EU Will Become Shareholder in Startups for the First Time
(Bloomberg) -- The European Union, for the first time, will become a direct shareholder in startups through the creation of one of Europe’s biggest investment funds.
The European Innovation Council Fund, expected to total about 3 billion euros ($3.7 billion), is an effort to plug what the EU said Wednesday is a “critical” funding gap for breakthrough technologies to scale up to commercial levels and better compete with the U.S. and Asia.
It will combine grants and equity stakes to finance early-stage companies in so-called deep tech, such as health, sustainability and advanced manufacturing. Ownership will range between 10% and 25% of a company, with ticket sizes as much as 15 million euros, the EU said.
Traditional venture capital firms have smaller funds in Europe compared to the U.S., leading investors to take fewer risks, EU officials said. VCs also have a defined investment horizon, typically having to issue returns to investors within ten years.
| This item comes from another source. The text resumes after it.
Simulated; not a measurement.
{"formula": "Ag5IO6", "space_group": "R-3c", "property": "the gap in a hybrid that is tuned to an exact condition in this crystal", "method": {"name": "an optimally tuned hybrid, starting from the crystal as relaxed in r²SCAN", "program": "Our DFT code; Quantum ESPRESSO 7.5 and the patched development version 8.0dev_s227 for the tuning; Wannier90 4.0.3", "run_in": "an optimally tuned hybrid with spin–orbit coupling", "in_general": "It is a PBE-based variant of Wing et al.'s hybrid (arXiv:2012.03278). Exact exchange has a share 1/ε∞ at long range. At short range it is tuned until removing an electron from a valence Wannier function costs its level's depth. Elements beyond Ni bring spin–orbit coupling. On 16 simple solids' measured cells, ours missed measured gaps by 0.13 eV on average, 0.4 at worst, allowing for omitted zero-point motion. Quantum ESPRESSO gives the energies, Wannier90 the function, pydefect the images' term and our DFT code the bands. Our own scripts find the share and the function's level and spread, and take spin–orbit coupling and off-mesh edges from a simpler hybrid.", "caveats": ["With r²SCAN's permittivity in place of a hybrid's, this version's gaps lay 0.1 eV under the published method's on average in 16 solids, and 0.3 eV under at most."]}, "notes": ["The crystal as relaxed in r²SCAN was calculated, with no atom moved, in a hybrid based on PBE whose share of exact exchange changes smoothly with the distance between electrons, from one value to another, and is half-way at 1.3 Å. That distance, set by a range parameter of 0.2 per bohr, is held fixed. Quantum ESPRESSO and Wannier90 tuned the share, and our DFT code gave the bands."], "caution": "Some of these results are doubtful; see the notes after them.", "structure": {"cell": {"a": 5.9, "c": 32.557}, "sites": [["Ag", "12c", 0, 0, 0.1486], ["Ag", "18e", 0.2962, 0, 0.25], ["I", "6b", 0, 0, 0], ["O", "36f", 0.051, 0.2873, 0.4666]], "relaxed_in": "r²SCAN", "starting_structure": "a measured one from the Crystallography Open Database"}, "values": {"band_gap_by_the_optimally_tuned_hybrid_in_eV": 2.04, "excess_of_the_least_direct_gap_over_the_band_gap_by_the_optimally_tuned_hybrid_in_eV": 0.09, "tuned_share_of_exact_exchange_at_short_range_in_%": 40.7, "spread_of_the_Wannier_function_that_it's_tuned_on_in_Å²": 0.8}, "notes_on_the_results": {"notes": ["At long range the share is 15.6%, the inverse of the electronic permittivity, which by perturbation theory in r²SCAN is 6.42, the mean of the principal values 6.30, 6.48 and 6.48.", "The share at short range was tuned on a Wannier function of the topmost isolated valence bands (39 per formula unit). Of the functions nearest to Ag, which make up 49% of the levels near the valence top, it had the highest mean level in a first trial. Its centre is at Ag, and its spread is 0.80 Å². The functions nearest to O make up 49%, and tuning on one of them could move the gap by a few tenths of an eV or more.", "In exact theory, taking an electron out of the highest filled level costs just that level's depth. A solid's bands are too spread out to show whether a hybrid obeys this, so it is asked of the function. In a cell of 72 atoms, with 0.32 eV added for the hole's periodic images, taking the electron out cost 0.70 eV more than the depth at a share of 26%, and 0.01 eV less than the depth at a share of 41%. A straight line through those gives the tuned share, 40.7%. An error of a tenth in the images' term would move that by 0.7 points.", "Band gap in the tuned hybrid, with spin–orbit coupling: 2.04 eV, indirect, from the zone-boundary point k = (0, 0.5, 1) to Γ. The least direct gap is 2.12 eV, at Γ. Without the coupling the band gap is 2.05 eV. The change that the coupling makes was found on a coarser k-mesh. Here k is in the reciprocal axes of the conventional cell."]}, "run_times": {"this_calculation": ["Our DFT code, r²SCAN DFPT permittivity and Born charges with their ground state (24 atoms, 196 k-points, further k-points of its own for the field's response): 3.5 min on 16 vCPUs (AMD EPYC).", "pydefect, image-charge correction: 2 s on 4 vCPUs (AMD EPYC).", "Our DFT code, PBE-based global hybrid single point, 2 runs (24 atoms): 60 s (25 k-points) and 64 s (49 k-points) on 16 vCPUs (AMD EPYC).", "Our DFT code, PBE-based global hybrid single point with band energies, 2 runs (24 atoms, bands at 4 k-points): 3.2 min (49 k-points) and 3.9 min (25 k-points) on 16 vCPUs (AMD EPYC).", "Our DFT code, range-separated hybrid single point, 2 runs (24 atoms): 68 s (25 k-points) and 70 s (49 k-points) on 16 vCPUs.", "Our DFT code, r²SCAN+SOC single point with band energies (24 atoms, 49 k-points, with a search for the band edges over many further k-points): 42 s on 16 vCPUs (AMD EPYC).", "Our DFT code, PBE-based global hybrid+SOC single point with band energies (24 atoms, 25 k-points, bands at 2 k-points): 6.3 min on 16 vCPUs (AMD EPYC)."]}}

By directly financing scientific breakthroughs until they become viable for traditional investors, EU officials say the funding will derisk the investments and thereby attract other investors.
The EU currently puts money into tech companies through grants from the commission and via the European Investment Fund, which invests in venture capital firms. While the EU won’t divert funds away from venture capital firms under its new budget, the move allows it to bypass those investors, along with their fees, to boost early-stage firms.
The EU fund’s first round of investments included a 15 million euro investment into the French startup CorWave, which develops a device to help people with advanced heart failure.